Getting my life in order is a constant battle for me. This weekend I took time out to figure this one out. Sometimes (today) it seems funny how difficult it can be to just live. Not to survive, not to excel, not to journey, not to strive... to just live.
Listening to the Old Rugged Cross over and over just now, and am dwelling in the comfort of memory, of stability, of home. I very much want to remember how it is to dwell in the effervescent joy that has always been the love of everything within the bounds of my Saviour. Lately I have been very turned off by the need I feel for some sort "quiet time" with Jesus. I am coming out, though, of my disgust/fear with what I have seen in the Evangelical Church. Time is healing these old wounds and fears in my heart... at least enough for me to embrace my heart's own needs... even if not yet quite enough to fully embrace the church as I once did.

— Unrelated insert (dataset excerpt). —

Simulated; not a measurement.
{"material": "Pca2₁ ZrO₂(100) on P2₁/c La₂SiO₅(100)", "family": "junctions of semiconductors and insulators", "design": {"substrate": "La2SiO5", "film": "ZrO2 Pca2_1", "fit": 1}, "method": "One abrupt interface between two stoichiometric slabs in vacuum, at 0 K, with the film strained to the substrate. Indices are on the axes of each space group's standard setting. Each crystal was relaxed beforehand in r²SCAN+rVV10 in VASP. The learned potential PET-MAD ranked its faces and endings, and with D3 chose the arrangement, and but for magnetic metals and some other magnets set the film's thinning and inner displacements and each slab's far face, which DFT holds as they are. r²SCAN+rVV10 in our DFT code (PAW, 480 eV, dipole correction) relaxed up to 6 Å on each side of the interface, and the same atoms of each slab alone, for up to three pairs of endings. The values are those of the pair with the highest work of separation less the cost of its two cuts, which is the potential's less what the bare slabs gain in DFT. Band edges are those of the unstrained bulk crystals in HSE06, plus any spin–orbit shift from r²SCAN in VASP, lined up by the atoms' potentials in each slab's middle, and followed to the interface along any field there.", "check_against_measurements": {"summary": "The valence offsets were compared with published measurements on 103 pairs, whatever face was measured, and the conduction offsets on 40, many of them derived from measured gaps. They were 0.91 and 0.93 eV off (root mean square). Half of the valence offsets were within 0.38 eV, but 19 missed by over 1 eV, and the worst by 3.9 eV. Sorted afterwards, those with a face that is said to be made neutral by a partly filled plane, or with a warning of a field, did no better than predicting no change, and those with a gap of over 6 eV were about 1.2 eV off. The work and the dipole are unchecked. About a fifth of the library was added after this comparison: most of its magnets, ordered alloys and semimetals, every crystal of over 24 atoms, and those with Pr, Nd or a noble gas.", "properties": {"valence offset": {"bar": "missed, with a mean error in a change of 0.92 eV, against a bar of 0.35 and 1.76 for predicting no change", "least_change_taken_as_resolved": "0.95 eV"}, "conduction offset": {"bar": "missed, with a mean error in a change of 0.70 eV, against a bar of 0.35 and 1.42 for predicting no change", "least_change_taken_as_resolved": "0.95 eV"}}}, "warnings": ["Only those faces of La₂SiO₅ that have small cells were tried, so it may have one of lower energy.", "Nothing tests how far the two crystals would react in time, or whether this interface could be grown. Other faces, endings or oxygen contents can give very different values."], "caution": "Some of these results are doubtful; see the notes after them.", "substrate": {"formula": "La2SiO5", "space_group": "P2_1/c", "lattice_lengths_A": [9.279, 7.502, 7.012], "face": "(100)", "cells_in_the_ending": 1, "outer_planes_before_relaxing": "La₂O₂, O₂ at 0.4 Å, Si₂O₂ at 1.0 Å, O₄ at 2.6 Å", "on_the_relaxed_bare_face": "each element's outermost atom lies at a depth of 0.0 Å for O, 0.1 Å for La and 0.6 Å for Si", "hse06_gap_eV": 6.24, "r2scan_rvv10_gap_without_spin_orbit_coupling_eV": 5.07, "spin_orbit_coupling_included": true, "bare_ionisation_energy_eV": 6.05, "bare_electron_affinity_eV": -0.2}, "film": {"formula": "ZrO2", "space_group": "Pca2_1", "lattice_lengths_A": [5.272, 5.064, 5.085], "face": "(100)", "cells_in_the_ending": 1, "outer_planes_before_relaxing": "O, O at 0.5 Å, Zr at 1.1 Å, Zr at 1.4 Å (the cut goes through a plane of O₂, and leaves it partly filled, with O)", "on_the_relaxed_bare_face": "each element's outermost atom lies at a depth of 0.0 Å for O and 0.8 Å for Zr", "note": "The lattice lengths are the unstrained crystal's, and the bare levels the strained film's.", "hse06_gap_eV": 5.5, "r2scan_rvv10_gap_without_spin_orbit_coupling_eV": 4.39, "spin_orbit_coupling_included": true, "bare_ionisation_energy_eV": 8.3, "bare_electron_affinity_eV": 2.8}, "fit": "2 cells of ZrO₂(100) on 1 of La₂SiO₅(100), with [01-1] along [001], in 52.6 Å² and 180 atoms; the film is strained by +4.5% and −2.3% in the plane and −0.5% along its normal", "values": {"valence_offset_eV": -0.68, "conduction_offset_eV": -1.42, "work_of_separation_J_per_m2": 1.51, "shortest_distance_across_A": 2.05, "interface_dipole_eV": 1.58, "alignment": "staggered (type II), with the lower conduction edge in ZrO₂ and the higher valence edge in La₂SiO₅"}, "standard_errors": {}, "definitions": {"valence_offset_eV": "The film's valence edge less the substrate's.", "conduction_offset_eV": "The film's conduction edge less the substrate's.", "work_of_separation_J_per_m2": "The energy to part the interface into two relaxed slabs, with the film still strained.", "shortest_distance_across_A": "The shortest distance between an atom of the substrate and one of the film.", "interface_dipole_eV": "How far joining raises the film's levels against the substrate's, from where a common vacuum level puts them."}, "search": ["the learned potential PET-MAD, with D3's dispersion, relaxed 32 placings, and has a work of separation of 1.57 J/m² for this one", "La₂SiO₅ ends, before relaxing and in one cell of its face, in La₂O₂, O₂ at 0.4 Å, Si₂O₂ at 1.0 Å, O₄ at 2.6 Å", "ZrO₂ ends, before relaxing and in one cell of its face, in O, O at 0.5 Å, Zr at 1.1 Å, Zr at 1.4 Å (the cut goes through a plane of O₂, and leaves it partly filled, with O)"], "other_endings": [], "bonding": "shortest distance across 2.05 Å (Zr–O, the film's atom first); contacts within 1.17 times their covalent radii and 0.7 Å of both atoms' shortest: Zr–O 3.8 per nm² at 2.05–2.08 Å, O–La 7.6 per nm² at 2.39–3.07 Å", "structure": {"cell_A": [[7.012, 0.0, 0.0], [0.0, 7.502, 0.0], [0.0, 0.0, 57.6]], "symbols": "O O La La O O Si Si O O O O O O La La La La O O O O O O Si Si O O La La O O O O La La O O Si Si O O O O O O La La La La O O O O O O Si Si O O La La O O O O La La O O Si Si O O O O O O La La La La O O O O O O Si Si O O La La O O O O Zr Zr O O O O Zr Zr O O O O Zr Zr O O O O Zr Zr O O O O Zr Zr O O O O Zr Zr O O O O Zr Zr O O O O Zr Zr O O O O Zr Zr O O O O Zr Zr O O O O Zr Zr O O O O Zr Zr O O O O Zr Zr O O O O Zr Zr O O", "substrate_atoms": 96, "positions_from_the_learned_potential_A": [[3.19, 2.06, 6.77], [6.69, 1.68, 6.78], [3.08, 4.42, 6.75], [6.58, 6.83, 6.74], [5.38, 4.18, 6.73], [1.88, 7.06, 6.73], [3.0, 0.57, 7.36], [6.5, 3.17, 7.36], [0.81, 4.18, 7.39], [4.32, 7.07, 7.39], [2.75, 0.82, 9.0], [6.26, 2.93, 9.01], [3.13, 4.63, 9.0], [6.64, 6.61, 9.0], [0.79, 4.69, 9.88], [4.3, 6.56, 9.88], [4.02, 2.74, 10.13], [0.52, 1.01, 10.12], [1.76, 2.82, 11.01], [5.26, 0.93, 11.01], [2.02, 6.49, 11.08], [5.53, 4.76, 11.08], [4.12, 3.22, 12.59], [0.61, 0.53, 12.59], [1.83, 6.92, 12.64], [5.33, 4.34, 12.64], [6.6, 3.47, 13.22], [3.09, 0.28, 13.22], [1.92, 2.6, 13.44], [5.43, 1.15, 13.44], [1.59, 5.65, 13.6], [5.09, 5.61, 13.6], [0.29, 1.86, 15.23], [3.79, 1.89, 15.23], [6.96, 4.91, 15.39], [3.46, 6.35, 15.39], [2.29, 4.03, 15.6], [5.79, 7.22, 15.6], [0.05, 0.58, 16.18], [3.55, 3.17, 16.18], [4.77, 4.28, 16.23], [1.26, 6.97, 16.23], [6.86, 0.99, 17.76], [3.36, 2.76, 17.76], [0.12, 4.7, 17.81], [3.62, 6.55, 17.81], [4.86, 4.69, 18.71], [1.36, 6.57, 18.71], [1.06, 2.82, 18.91], [4.57, 0.94, 18.91], [5.81, 2.8, 19.8], [2.3, 0.95, 19.8], [6.07, 6.51, 19.86], [2.57, 4.74, 19.86], [1.16, 3.22, 21.38], [4.66, 0.53, 21.38], [5.88, 6.92, 21.44], [2.37, 4.34, 21.44], [3.64, 3.47, 22.01], [0.13, 0.28, 22.01], [5.97, 2.6, 22.23], [2.47, 1.15, 22.23], [5.64, 5.65, 22.39], [2.13, 5.61, 22.39], [4.34, 1.86, 24.02], [0.83, 1.89, 24.02], [4.0, 4.91, 24.18], [0.5, 6.35, 24.18], [6.34, 4.03, 24.4], [2.83, 7.22, 24.4], [4.1, 0.58, 24.98], [0.59, 3.17, 24.98], [1.8, 4.28, 25.03], [5.31, 6.97, 25.03], [3.9, 0.98, 26.55], [0.39, 2.77, 26.55], [4.17, 4.72, 26.57], [0.65, 6.54, 26.57], [1.88, 4.71, 27.51], [5.38, 6.56, 27.53], [5.12, 2.82, 27.68], [1.6, 0.92, 27.71], [2.86, 2.82, 28.49], [6.38, 0.94, 28.48], [3.08, 6.4, 28.78], [6.64, 4.87, 28.78], [5.21, 3.2, 30.09], [1.69, 0.56, 30.17], [2.97, 7.03, 30.31], [6.48, 4.23, 30.28], [0.72, 3.24, 30.59], [4.22, 0.54, 30.5], [2.99, 2.76, 30.87], [6.46, 1.03, 30.94], [2.79, 5.87, 31.42], [6.21, 5.35, 31.41], [0.89, 5.23, 50.87], [0.9, 1.56, 50.77], [6.11, 1.51, 49.87], [2.65, 1.51, 49.81], [6.34, 7.16, 49.08], [6.14, 3.35, 48.89], [4.4, 1.45, 48.29], [1.09, 1.59, 48.06], [0.87, 7.07, 47.4], [0.83, 3.42, 47.16], [6.21, 0.21, 46.48], [2.49, 7.29, 46.13], [0.73, 5.42, 45.77], [0.98, 2.15, 45.35], [6.06, 1.55, 44.76], [2.64, 1.41, 44.45], [6.67, 7.26, 43.92], [6.22, 3.25, 43.43], [4.46, 1.38, 43.2], [1.41, 1.63, 42.71], [0.89, 7.03, 42.17], [0.8, 3.42, 41.86], [6.24, 0.28, 41.27], [2.47, 7.27, 40.79], [0.72, 5.4, 40.59], [0.98, 2.15, 40.11], [6.06, 1.55, 39.52], [2.64, 1.41, 39.21], [6.67, 7.26, 38.67], [6.21, 3.27, 38.23], [4.47, 1.35, 37.9], [1.3, 1.61, 37.54], [0.89, 7.15, 36.94], [0.76, 3.39, 36.67], [6.2, 7.46, 35.93], [2.46, 7.01, 35.59], [0.83, 5.34, 34.17], [0.88, 1.96, 35.02], [6.08, 1.5, 34.33], [2.68, 2.19, 34.24], [6.27, 0.05, 33.05], [5.85, 2.98, 32.97], [4.39, 1.48, 50.87], [4.41, 5.31, 50.77], [2.6, 5.26, 49.87], [6.16, 5.26, 49.81], [2.83, 3.41, 49.08], [2.63, 7.1, 48.89], [0.89, 5.2, 48.29], [4.6, 5.34, 48.06], [4.38, 3.31, 47.4], [4.33, 7.17, 47.16], [2.7, 3.96, 46.48], [6.0, 3.54, 46.13], [4.24, 1.67, 45.77], [4.48, 5.9, 45.35], [2.55, 5.3, 44.76], [6.15, 5.16, 44.45], [3.17, 3.51, 43.92], [2.71, 7.0, 43.43], [0.96, 5.13, 43.2], [4.92, 5.39, 42.71], [4.39, 3.28, 42.17], [4.3, 7.17, 41.86], [2.73, 4.03, 41.27], [5.98, 3.52, 40.79], [4.22, 1.65, 40.59], [4.48, 5.9, 40.11], [2.55, 5.3, 39.52], [6.15, 5.16, 39.21], [3.17, 3.51, 38.67], [2.71, 7.03, 38.22], [0.93, 5.17, 37.78], [4.8, 5.35, 37.44], [4.41, 3.3, 36.93], [4.25, 7.1, 36.58], [2.67, 3.66, 35.94], [6.04, 3.61, 35.62], [4.28, 1.62, 35.36], [4.44, 5.81, 34.38], [2.62, 6.03, 33.51], [6.06, 5.02, 33.45], [2.86, 3.74, 33.05], [2.65, 0.62, 33.02]], "relaxed_positions_A": [[3.19, 2.06, 6.77], [6.69, 1.68, 6.78], [3.08, 4.42, 6.75], [6.58, 6.83, 6.74], [5.38, 4.18, 6.73], [1.88, 7.06, 6.73], [3.0, 0.57, 7.36], [6.5, 3.17, 7.36], [0.81, 4.18, 7.39], [4.32, 7.07, 7.39], [2.75, 0.82, 9.0], [6.26, 2.93, 9.01], [3.13, 4.63, 9.0], [6.64, 6.61, 9.0], [0.79, 4.69, 9.88], [4.3, 6.56, 9.88], [4.02, 2.74, 10.13], [0.52, 1.01, 10.12], [1.76, 2.82, 11.01], [5.26, 0.93, 11.01], [2.02, 6.49, 11.08], [5.53, 4.76, 11.08], [4.12, 3.22, 12.59], [0.61, 0.53, 12.59], [1.83, 6.92, 12.64], [5.33, 4.34, 12.64], [6.6, 3.47, 13.22], [3.09, 0.28, 13.22], [1.92, 2.6, 13.44], [5.43, 1.15, 13.44], [1.59, 5.65, 13.6], [5.09, 5.61, 13.6], [0.29, 1.86, 15.23], [3.79, 1.89, 15.23], [6.96, 4.91, 15.39], [3.46, 6.35, 15.39], [2.29, 4.03, 15.6], [5.79, 7.22, 15.6], [0.05, 0.58, 16.18], [3.55, 3.17, 16.18], [4.77, 4.28, 16.23], [1.26, 6.97, 16.23], [6.86, 0.99, 17.76], [3.36, 2.76, 17.76], [0.12, 4.7, 17.81], [3.62, 6.55, 17.81], [4.86, 4.69, 18.71], [1.36, 6.57, 18.71], [1.06, 2.82, 18.91], [4.57, 0.94, 18.91], [5.81, 2.8, 19.8], [2.3, 0.95, 19.8], [6.07, 6.51, 19.86], [2.57, 4.74, 19.86], [1.16, 3.22, 21.38], [4.66, 0.53, 21.38], [5.88, 6.92, 21.44], [2.37, 4.34, 21.44], [3.64, 3.47, 22.01], [0.13, 0.28, 22.01], [5.97, 2.6, 22.23], [2.47, 1.15, 22.23], [5.64, 5.65, 22.39], [2.13, 5.61, 22.39], [4.34, 1.86, 24.02], [0.83, 1.89, 24.02], [4.0, 4.91, 24.18], [0.5, 6.35, 24.18], [6.34, 4.03, 24.4], [2.83, 7.22, 24.4], [4.1, 0.58, 24.98], [0.59, 3.17, 24.98], [1.8, 4.28, 25.03], [5.31, 6.97, 25.03], [3.9, 0.98, 26.56], [0.4, 2.77, 26.56], [4.17, 4.71, 26.6], [0.65, 6.55, 26.6], [1.88, 4.7, 27.5], [5.38, 6.56, 27.51], [5.13, 2.82, 27.68], [1.61, 0.92, 27.71], [2.86, 2.83, 28.52], [6.38, 0.93, 28.51], [3.09, 6.39, 28.8], [6.65, 4.86, 28.79], [5.22, 3.2, 30.12], [1.7, 0.56, 30.2], [2.98, 7.03, 30.32], [6.49, 4.23, 30.3], [0.72, 3.24, 30.64], [4.23, 0.53, 30.56], [3.0, 2.75, 30.88], [6.47, 1.03, 30.93], [2.79, 5.88, 31.46], [6.22, 5.36, 31.43], [0.87, 5.22, 50.9], [0.89, 1.55, 50.79], [6.09, 1.5, 49.89], [2.64, 1.5, 49.83], [6.32, 7.15, 49.1], [6.12, 3.34, 48.91], [4.39, 1.44, 48.31], [1.08, 1.59, 48.08], [0.86, 7.06, 47.42], [0.81, 3.42, 47.18], [6.19, 0.2, 46.5], [2.48, 7.29, 46.15], [0.72, 5.42, 45.79], [0.96, 2.15, 45.37], [6.04, 1.54, 44.78], [2.63, 1.4, 44.48], [6.66, 7.26, 43.94], [6.2, 3.25, 43.45], [4.45, 1.37, 43.22], [1.4, 1.63, 42.73], [0.87, 7.03, 42.19], [0.78, 3.41, 41.88], [6.22, 0.27, 41.29], [2.46, 7.27, 40.81], [0.7, 5.39, 40.61], [0.96, 2.15, 40.13], [6.04, 1.54, 39.54], [2.63, 1.4, 39.23], [6.66, 7.26, 38.69], [6.21, 3.26, 38.27], [4.46, 1.34, 37.94], [1.29, 1.6, 37.57], [0.89, 7.14, 36.95], [0.77, 3.39, 36.69], [6.2, 7.46, 35.96], [2.45, 7.01, 35.63], [0.82, 5.34, 34.22], [0.88, 1.98, 35.04], [6.08, 1.5, 34.34], [2.68, 2.21, 34.26], [6.28, 0.05, 33.09], [5.84, 3.0, 33.02], [4.38, 1.47, 50.9], [4.39, 5.3, 50.79], [2.59, 5.25, 49.89], [6.15, 5.25, 49.83], [2.82, 3.4, 49.1], [2.62, 7.09, 48.91], [0.88, 5.2, 48.31], [4.59, 5.34, 48.08], [4.36, 3.31, 47.42], [4.32, 7.17, 47.18], [2.69, 3.95, 46.5], [5.98, 3.54, 46.15], [4.22, 1.67, 45.79], [4.47, 5.9, 45.37], [2.54, 5.29, 44.78], [6.13, 5.15, 44.48], [3.15, 3.51, 43.94], [2.7, 7.0, 43.45], [0.94, 5.12, 43.22], [4.9, 5.38, 42.73], [4.38, 3.28, 42.19], [4.29, 7.16, 41.88], [2.72, 4.02, 41.29], [5.96, 3.52, 40.81], [4.21, 1.64, 40.61], [4.47, 5.9, 40.13], [2.54, 5.29, 39.54], [6.13, 5.15, 39.23], [3.15, 3.51, 38.69], [2.69, 7.02, 38.25], [0.92, 5.17, 37.82], [4.79, 5.35, 37.48], [4.41, 3.28, 36.94], [4.25, 7.09, 36.58], [2.67, 3.67, 35.97], [6.03, 3.62, 35.68], [4.28, 1.61, 35.39], [4.43, 5.85, 34.42], [2.6, 6.03, 33.53], [6.05, 5.07, 33.46], [2.88, 3.77, 33.1], [2.63, 0.63, 33.07]], "largest_force_eV_per_A": 0.061}, "notes_on_the_results": {"warnings": ["ZrO₂'s bare levels, and so the dipole, are those of its partly filled plane, and may be far from a real surface's. So may the line-up, where the crystals hardly bond."]}, "run_times": ["structure search with the learned potential PET-MAD and D3 (180 atoms): 406 s on 16 vCPUs (AMD EPYC).", "r²SCAN+rVV10 potentials and edges of a bulk crystal in our DFT code, 2 runs (12 to 32 atoms): 8 to 19 s each on 16 vCPUs (Intel Xeon).", "HSE06 band edges of a bulk crystal in our DFT code (32 atoms): 12 s on 60 vCPUs (AMD EPYC).", "HSE06 band edges of a bulk crystal in our DFT code (12 atoms): 8 s on 16 vCPUs (AMD EPYC).", "r²SCAN+rVV10 relaxation of a slab in our DFT code, 3 runs (84 to 180 atoms): 54 to 968 s each on 16 vCPUs (Intel Xeon).", "r²SCAN+rVV10 single point of a slab in our DFT code, 3 runs (84 to 180 atoms): 62 to 324 s each on 16 vCPUs (Intel Xeon)."]}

I do miss my space in community, but I can see that I am still too distanced to return to a full capacity. I am hopeful that someday soon this Catholic will remember how to be Protestant. Because this Protestant loves that Catholic and knows that we need each other. Desperately.
Going to the gym tonight, and then home for some "QT" as my boss call quiet time, with myself and Jesus. I am hoping my roommates won't be too noisy.
Let's hope for some success at normalcy. I am setting aside the drama, and resting for a few moments... I am determined to let resting not be hard work.
P.S. yesterday I did my taxes AND bought pillows for my bed, because my old pillows were very very very dead... (and older than any of my other bedding!) Go me.